The elder Brown competed at Suffolk Raceway as a teenager and his son followed in his footsteps. In the summer, when most other youngsters in the neighborhood went to the YMCA or camp, Brown and his family went to the racetrack every weekend.

"We were just brought up around racing and have grown to love it. We made friends at the race track," said Brown. "It all started hanging around my dad in the garage and passing him tools and stuff."

William Brown III is a member and licensed driver in all three organizations that sanction drag racing - the American Drag Racing League, the National Hot Rod Association and the International Hot Rod Association.

"When I got to the age that I could drive - at 16 - I had the opportunity to drive the race car. I've been driving ever since. I'm 34 now," said Brown. "My dad taught me how to drive. I didn't have to go to (driving) school. I grew up from there.

"Now, he asks me questions about driving, and I'm able to teach him a few of the things that I've learned."

Most of the racers that inspired WB III were locals that he watched and admired as a youngster at Suffolk Raceway. Bert Jackson encouraged Brown to compete in the ADRL. Jackson died tragically last year in a racing accident in Rockingham, N.C.

"Bert was older than me. He was from out of Richmond. I used to go to Maryland and Petersburg to watch him race," recalled Brown. "He inspired me to do the ADRL sanctions. At that time, he was the only African-American over in that series. Once I started, I was the second."
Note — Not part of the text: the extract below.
DFT results

At the PBE0 level, N on O's site next to Sr on Hf's site in monoclinic HfO2 (P21/c) (remark: the host may rearrange around N_O(+3); the host may rearrange around Sr_Hf(0)) shows an E_bind (N_O[+3] + Sr_Hf[0] ⇌ (N_O-Sr_Hf)[+3], energy cost of separating the pair) of 2.84 eV.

While Brown's cobalt blue Top Sportsman racer resembles a 2004 Pontiac Grand Am, his car has little in common with the production model that bears the same manufacturer's logo. Brown Racing's Pontiac Grand Am has a carbon fiber body and a chassis constructed of chromoly tubing.

On the drag strip, it covers an eighth of a mile in 4.18 seconds at more than 172 mph. It runs on 118 octane BP racing fuel, which uses nitrous oxide and a special additive to keep the mixture from detonating and destroying the car's 1800 horsepower engine.

"We had a great year this year. We've been able to afford to pay our expenses without having to take so much out of our pockets because of the earnings we won," observed Brown. "My team is pretty excited. They're happy with what happened. For our first year - full time - following the 10-race schedule for ADRL, we did awesome."